**EXERCISE**
Give back exactly the stretch of data below from the line holding "functional: revPBE" through the line holding "length of lattice vector a: 3.728 angstrom", both ends included, and leave the remaining lines out.

**MATERIAL SUPPLIED**
DFT results

NiSe (R3m), (11-20) surface, 19.7 Å film
functional: PBEsol
electronic DOS in a window of about ±0.2 eV centered on the Fermi energy: 0.518 states/eV per atom

Al5 Ga1 Se3 Te3, atomically thin sheet
functional: revPBE
computed Eg: 1.90 eV

rocksalt TiC
functional: MEAM (force field)
atomic volume: 10.8 Å^3/atom
measured: volume 10.13 Å³/atom (diffraction)

C1 Ge1 Si1 Sn1 (R3m, rhombohedral)
functional: PBEsol
length of lattice vector a: 3.728 angstrom
lattice constant c: 18.39 angstrom

C1 Ge3 (P3m1, trigonal), V_{Ge} (q = 0) (site 2 of 6), periodic cell with 32 atoms
functional: PBE
average outward relaxation of the first-neighbor shell around the defect: -0.469 angstrom
maximum host-atom displacement: 0.524 angstrom

ThO2 (I4/mmm), N substituting for O, under -2% of biaxial strain in the (001) plane, 1 in 16
functional: PBEsol
net spin magnetisation per cell: 1 Bohr magnetons
largest on-site spin moment: 0.532 Bohr magnetons

Al1 Ga1 I2 P2 Zn1, atomically thin sheet
functional: PBE+D3(BJ)
remark: doubtful: it includes the strain energy of another functional's geometry
mixing energy relative to isostructural ZnAl2P2I2 and ZnGa2P2I2 sheets: -2.580 meV per atom

Ga3 H2 P3 (R3m, rhombohedral), atomically thin sheet, number of layers: 1
functional: r2SCAN+D3(BJ)
remark: doubtful
conduction band minimum below the vacuum level: 1.91 eV

As1 Ga1 In2 P2 (Imm2, orthorhombic), (010) facet, film 8.2 angstroms in thickness
functional: PBE0@PBE
E_vac − E_VBM: 5.75 eV

ordered W0.875Mo0.125 (P-4m2, tetragonal)
functional: r2SCAN
length of lattice vector a: 5.065 angstrom
lattice constant c: 5.043 angstrom
ρ: 17.75 g/cm³
mean nearest-neighbour (NN) spacing: 2.601 angstrom
mean interatomic distance between molybdenum and its 14 nearest neighbouring atoms: 2.940 angstrom

ordered Sc0.6Al0.4N (Immm, orthorhombic)
functional: PBEsol
harmonic mean of the directional hole effective masses: 0.389 m_0

Bi1 K2 Pb3 (R-3m, rhombohedral)
functional: vdW-DF-cx
computed Eg: 0.00 eV

Ta1 W2 (Fmmm, orthorhombic), (001) facet, film 13.5 angstroms in thickness
functional: r2SCAN
remark: doubtful: it includes the strain energy of another functional's geometry
specific surface energy: 3.50 J m-2

AlIn2Ga5As8 (I-4m2)
functional: PBEsol
formation energy: -0.28 eV per atom

C1 Nb1 P1 Ta1 (P-6m2, hexagonal)
functional: PBEsol
electronic DOS in a window of about ±0.4 eV centered on the Fermi energy: 0.472 states/eV per atom

Pb1 Se1 Sn1 Te1 (R3m, rhombohedral)
functional: PBEsol
atomic volume: 29.7 Å^3/atom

compound & space group & case & functional & result & expt. \\
\hline
Li$_{2}$GeVO$_{5}$ & P4/nmm & - & r²SCAN+U & cell volume per atom 11 Å^3/atom & - \\
Mg$_{2}$As$_{2}$O$_{5}$ & C2/c & - & PBE & cell volume per atom 18 Å^3/atom & - \\
Y$_{2}$BiO$_{2}$ & I4/mmm & - & PBE & cell volume per atom 21 Å^3/atom & - \\
Fe$_{2}$SeI$_{4}$ & C2 & - & r2SCAN & net spin moment 0.0 μB/atom & - \\
IrTe2Cl & P21/c & - & r²SCAN+rVV10 & heat of formation -0.5 eV/atom & - \\
Rb$_{2}$NiP$_{2}$ & Cmcm & share: 13 & HSE06 with 13% exact exchange & band gap calculated using HSE06 with 13% Hartree–Fock exchange 1.23 eV & - \\
Cr$_{2}$H$_{5}$ & C2/c & - & r2SCAN & cell volume per atom 8 Å^3/atom & - \\
NaAuSb & P6$_{3}$/mmc & - & r2SCAN & crystal density 7.66 g/cc; energy above the lowest-energy combination of other phases 89 meV atom⁻¹; E$_{coh}$ 2.68 eV/atom; N(E$_{F}$) 0.56 per eV per atom & - \\
CsSH & I4/m & - & r2SCAN & cell volume per atom 26 Å^3/atom & - \\
Fe$_{2}$NiPd$_{2}$Pt$_{3}$ & Pmm2 & - & r2SCAN & heat of formation -0.3 eV/atom & - \\
CuMn$_{2}$Cl$_{6}$ & C2/m & - & PBE & largest atomic magnetic moment 4.15 μ_B; μ_0M_s 0.00 T; absolute spin polarisation at the Fermi level 0.0 %; min(E$_{non}$-FM) − E$_{FM}$ -45 meV per magnetic atom & - \\
NbSe$_{2}$Br$_{2}$ & C2/m & - & r2SCAN & electronic part of the relative permittivity at the r²SCAN level 6.27 & - \\
Rb$_{4}$Ru$_{3}$Cl$_{12}$ & R$\bar{3}$m & - & r²SCAN+rVV10 & heat of formation -1.5 eV/atom & - \\
CsYFe$_{2}$O$_{8}$ & P$\bar{3}$m1 & - & r²SCAN+U & heat of formation -1.5 eV/atom & - \\
RhBeB & F$\bar{4}$3m & - & r2SCAN & crystal density 6.26 g/cc; E$_{coh}$ 4.98 eV/atom; N(E$_{F}$) 0.31 per eV per atom & - \\
spinel ZnFe2O4 & Fd-3m & - & PBEsol+DMFT at 600 K & magnetic-ion contribution to the states at the poorer edge of that gap 43 % & - \\
ThFeNi2Pt2 & Cm & - & r2SCAN & heat of formation -0.5 eV/atom & - \\
Lu$_{2}$MnSe$_{4}$ spinel & - & - & r²SCAN+rVV10 & crystal density 6.55 g/cc; energy above the lowest-energy combination of other phases 9 meV atom⁻¹; E$_{coh}$ 5.10 eV/atom & - \\
ZnHfN2 & P2/m & - & r2SCAN & cell volume per atom 12 Å^3/atom & - \\
RbGeCl$_{3}$ & P2$_{1}$/m & - & HSEsol & cell volume per atom 30 Å^3/atom & volume = 30.86 Å³/atom (diffraction) \\
BaCu$_{2}$TiSe$_{4}$ & P2/c & - & HSEsol & net spin moment 0.0 μB/atom & - \\
FeSe$_{2}$ & Cmce & - & r2SCAN & cell volume per atom 29 Å^3/atom & FeSe2 (Pnnm): volume = 16.51 Å³/atom (148 K, diffraction) \\
Mn2FeIr4Ga & I4/mmm & - & r2SCAN & heat of formation -0.4 eV/atom & - \\
CsTlHfO3 & Cmcm & gap: HSE06, wavelength: 589, thickness: 500 & r2SCAN & calculated Kane energy E$_{P}$ of the lowest direct interband transition 0.03 eV & - \\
{"compound": "amorphous InGaZnO4 of low density (5.24 g/cm³)", "system": "O atom (bonded to 2 In and 1 Zn; 3.29 Å from the defect) at interstitial H (charge -1; as a hydroxyl; nearest metals Zn at 2.5 Å, In at 2.5 Å, In at 2.6 Å, Zn at 2.6 Å and In at 3.6 Å)", "method": "r²SCAN", "remark": "such values missed their lab check; a learned potential made the glass; metals trap two of the electrons, and in HSE06 such forms are almost never as stable as charge +1; includes a lasting rearrangement of the glass", "electric quadrupole coupling constant C_Q of the O-17 nucleus [MHz]": 5.17, "asymmetry η_Q of the quadrupole coupling tensor": 0.21}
{"formula": "tetragonal PbO", "case": "+6.75% [100]/[001] shear strain", "xc": "optB86b-vdW", "remark": "doubtful", "directionally averaged hole effective mass (harmonic mean) [m_0]": 2.673}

Calculated properties

r²SCAN+D3(BJ)-ATM+SOC predicts that Sb substituting for Pd in Pd3In7 in Im-3m (1 in 12) has a density of states N(E) averaged over approximately EF ± 0.4 eV of 0.277 states/eV per atom. r²SCAN+D3(BJ) gives Nb replacing Hf (next to 4 Se and 2 Te) in triclinic Hf3ZrSe5Te3 in P1 (1 in 6) a unit-cell edge length a of 3.796 angstrom, a b of 6.607 angstrom, a c of 13.54 angstrom, an avg. dopant–NN distance (6 neighbors) of 2.708 angstrom and a relative change in volume per atom of -1.760 %. v2-sregTM gives tetragonal Sc2RuIn(110) in P4/mmm (9.2 Å film) an E_vac − EF of 4.06 eV. HISS predicts that M'-type GdTaO4(010) (10.9 Å film) (remark: doubtful: the k-points may have missed a band edge, or a crossing of bands) has a calculated VBM–CBM gap of 6.47 eV. r²SCAN+SOC predicts that orthorhombic CaLaIrCu(010) in Amm2 (10.1 Å film) has a calculated VBM–CBM gap of 0.00 eV. HSE06 gives neutral Mg on the Al site in monoclinic Mg6ZnAl in C2/m (32-atom cell) a density of states N(E) averaged over approximately EF ± 0.4 eV of 0.318 states/eV per atom. SevenNet-0 (machine-learned potential) gives rhombohedral Sc3S2 in R-3c an isotropic shear modulus μ (Hill approximation) of 21.44 GPa, a Young's modulus (Voigt–Reuss–Hill average) of 58.92 GPa, a C11 of 100.5 GPa, a C12 of 59.82 GPa, a C13 of 70.27 GPa and a C33 of 101.8 GPa. SevenNet-0 (machine-learned potential) gives rhombohedral Cs2Rb2HgBi2(11-20) in R-3m (9.5 Å film) a surface energy γ of 0.13 J/m^2. PBEsol predicts that a neutral O monovacancy (next to 4 Y) in cubic Y2Ni2O7 in Fd-3m (44-atom cell) (remark: doubtful: the moment doesn't fit the electron count, so bands are partly filled on this k-mesh) has a total magnetic moment per cell of 1.142 Bohr magnetons and a largest on-site spin moment of 0.095 Bohr magnetons. PBEsol gives rhombohedral Cs3GaF6(11-20) in R-3 (10.1 Å film) (remark: doubtful: the cells may differ in a second way, such as a distortion that only some of them made, so their differences needn't come from the stated change) a surface energy γ of 0.26 J/m^2. PET-OMat-S (machine-learned potential) gives neutral H in an interstitial position in cubic Na16Ba6N in Im-3m (46-atom cell, from the pure elements) an E_form of -0.69 eV. PBEsol predicts that trigonal Ti3Pd4In2(10-10) in P-3m1 (3.8 Å film) has a surface energy γ of 1.68 J/m^2.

**TASK RESPONSE**
functional: revPBE
computed Eg: 1.90 eV

rocksalt TiC
functional: MEAM (force field)
atomic volume: 10.8 Å^3/atom
measured: volume 10.13 Å³/atom (diffraction)

C1 Ge1 Si1 Sn1 (R3m, rhombohedral)
functional: PBEsol
length of lattice vector a: 3.728 angstrom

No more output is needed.